Difficulty: 1/3 (Very little confusing opposite concepts like normal vs. inferior, etc.)
Review: 3/5 (Repetitive for a chapter, felt like the chapter was too simple to really be a chapter)
The chapter starts off with the simple concept of 'willingness to pay', all in the name really. It's how much the buyer values the good, at a certain price, the buyer won't be willing to buy it any more. Since the price drifts towards the equilibrium, the buyer's purchase price is often going to be below the buyer's maximum (willingness to pay value). Mankiw now introduces consumer surplus, the difference of the willingness to pay to what the buyer actually pays- this means the greater the consumer surplus, the better deal the buyer thinks they get.

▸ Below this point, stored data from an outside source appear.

hybrid DFT (HSE06) run on Sn₂Pd₂Sr (space group P1̄, #2) finished: computed band gap = 0.00 eV
hybrid DFT (HSE06) run on Sc3NiAl5 (space group P-62m), on the lattice of La3NiAl5 finished: computed band gap = 0.00 eV
HISS run on CClN (space group Pmmn, #59), at 3 GPa finished: computed smallest direct gap = 7.952 eV
PET-OMAD-S (machine-learned potential) run on half-Heusler PtScSb (space group F4̄3m, #216) finished: volume = 21.0 Å³ per atom
MACE-MPA-0 (machine-learned potential) run on Ta₄Ti₄SiGe₃ (space group Amm2, #38), -2.4% biaxial strain in the (100) plane finished: volume = 16.5 Å³ per atom
DFT (PBEsol) run on PdW₈ (space group I4/mmm, #139) finished: density = 18.58 g/cm³, mean distance to the nearest neighbour = 2.699 Å, lattice constant a = 9.412 Å, lattice constant c = 3.183 Å, mean distance from the W site to its first shell of neighbours = 2.840 Å
hybrid DFT (HSE06) run on GeTiO₄ (space group C222₁, #20), on the lattice of GeSiO4 finished: computed band gap = 5.83 eV
MN15-L run on Li₆KAsO₆ (space group R3̄m, #166) finished: electron effective mass = 0.47 electron masses
DFT (r2SCAN) run on AlBNAs (space group R3m), -3% biaxial strain in the (11-20) plane finished: lattice constant c = 15.77 Å, density = 4.460 g/cm³, mean distance to the nearest neighbour = 1.763 Å, shortest distance from Al to its first shell of neighbours = 1.907 Å, longest distance from Al to its first shell of neighbours = 1.933 Å, strain normal to the (11-20) plane = 1.203 %
hybrid DFT (HSE06) run on Ga₂In₃MgO₈ (space group Imm2, #44) finished: computed band gap = 0.00 eV
DFT (r2SCAN) run on Hg₂AgI₅ (space group P1, #1) finished: formation energy = -0.47 eV per atom
DFT (PBEsol) run on BiGa₂As (space group P4̄m2, #115) finished: volume = 27.0 Å³ per atom
DFT (r2SCAN) run on NiTiSi (space group P6₃mc, #186) finished: formation energy = -0.83 eV per atom
DFT (PBEsol) run on Bi₂CuRuO₆ (space group R3, #146) (remark: not the ground state) finished: elastic constant C13 = 41.80 GPa, elastic constant C33 = 45.43 GPa, elastic constant C44 = 32.67 GPa, largest spin moment on one atom = 0.646 μB, Poisson's ratio (Hill average) = 0.339, longitudinal speed of sound in a polycrystal = 3.524 km/s
r2SCAN+D4 run on K₂HOCl (space group P2₁/m, #11) finished: volume = 20.7 Å³ per atom
PET-MAD-S 1.6 (machine-learned potential) run on Ti2PtPdGa2 (space group P-6m2), at 16 GPa (remark: without LO-TO splitting) finished: highest zone-center phonon = 338 cm⁻¹
MACE-MPA-0 (machine-learned potential) run on GaAg₂BiS₄ (space group I4̄, #82) finished: formation energy = -0.33 eV per atom
rVV10 run on Sb₂SnSe₅ (space group P1, #1), -2.4% biaxial strain in the (001) plane, other dimensions held finished: energy relative to the unstrained cell = 4.269 meV/atom, mean in-plane stress, positive in tension = -0.921 GPa
DFT (PBEsol) run on InGaN2 (space group I-42d) finished: volume = 13.2 Å³ per atom
hybrid DFT (HSE06) run on Bi₂CuLa (space group P4/nmm, #129) finished: lowest optical phonon at the zone centre (negative if imaginary) = 30.68 cm⁻¹
LAK run on In₂AgNiPd (space group P3m1, #156) finished: formation energy = -0.17 eV per atom
DFT (PBEsol) run on Ru₂ZrSi₂ (space group I4/mmm, #139), on the lattice of ZrNi2Si2 finished: resistivity times mean free path, ρλ (along c) = 6.130 10⁻¹⁶ Ω m²
DFT (PBEsol) run on Al₂SrO₄ (space group Ama2, #40) finished: volume = 13.7 Å³ per atom; vs experiment: Al2SrO4 (P21): volume = 13.71 Å³/atom (diffraction)
HSE06+D3 run on BTeF (space group Amm2) finished: computed band gap = 2.14 eV
DFT (PBEsol) run on ZnPtIrTa (space group I4̄m2, #119) (remark: without LO-TO splitting) finished: highest zone-center phonon = 201 cm⁻¹
PET-MAD-S 1.6 (machine-learned potential) run on Sn₃Si₄ (space group R3̄m, #166) finished: volume = 26.2 Å³ per atom
r2SCAN+rVV10 run on Pb₂TeBr₂ (space group R3̄m, #166) finished: hole mass (harmonic mean over directions) = 0.709 m_e
TM run on GaIn₅S₈ (space group I4̄, #82), at 8 GPa (remark: doubtful: it relaxed to a cell whose proportions differ from the given one's by over 8%) finished: volume = 18.1 Å³ per atom
DFT (PBEsol) run on TaMoNiAl (space group F-43m) finished: formation energy = -0.15 eV per atom
DFT (PBEsol) run on Al₂CuAsSe₂ (space group I4̄m2, #119) (remark: doubtful: two programs disagree under PBEsol) finished: mean lattice thermal conductivity at 300 K = 9.377 W/(m K), mean lattice thermal conductivity at 300 K with a single isotope of each element = 9.548 W/(m K)
DFT (PBEsol) run on PtPdTa₁₀ (space group C2/m, #12) finished: transverse speed of sound in a polycrystal = 2.068 km/s, elastic Debye temperature = 268.9 K
DFT (r2SCAN) run on LuCN₂F (space group Cmcm, #63) finished: bulk modulus = 100 GPa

Mankiw uses staircase graphs to show this, but to put in terms more mathematically, one can envision integrals as learned in calculus, where the x-axis can be represented by the equilibrium price line and the integral represents the area between the sloping demand and the price. Mankiw only uses rectangular staircases to demonstrate small scale examples of this as to simplify the explanation.
Lower prices will not only benefit new consumers now willing to pay but initial consumers save more as well.
There is also producer surplus which corresponds to cost and willingness to sell, really the same explanation as the consumer surplus except instead the surplus area is above the upwards sloping supply curve.
Higher prices will not only benefit new suppliers but also benefits initial suppliers who now ear more as well.
Again, the book demonstrates the perfect free market where equilibrium once again triumphs with providing the best scenario with giving both buyers and sellers maximum surplus. But this will not always be the case, Mankiw notes, foreshadowing the coming complex chapters.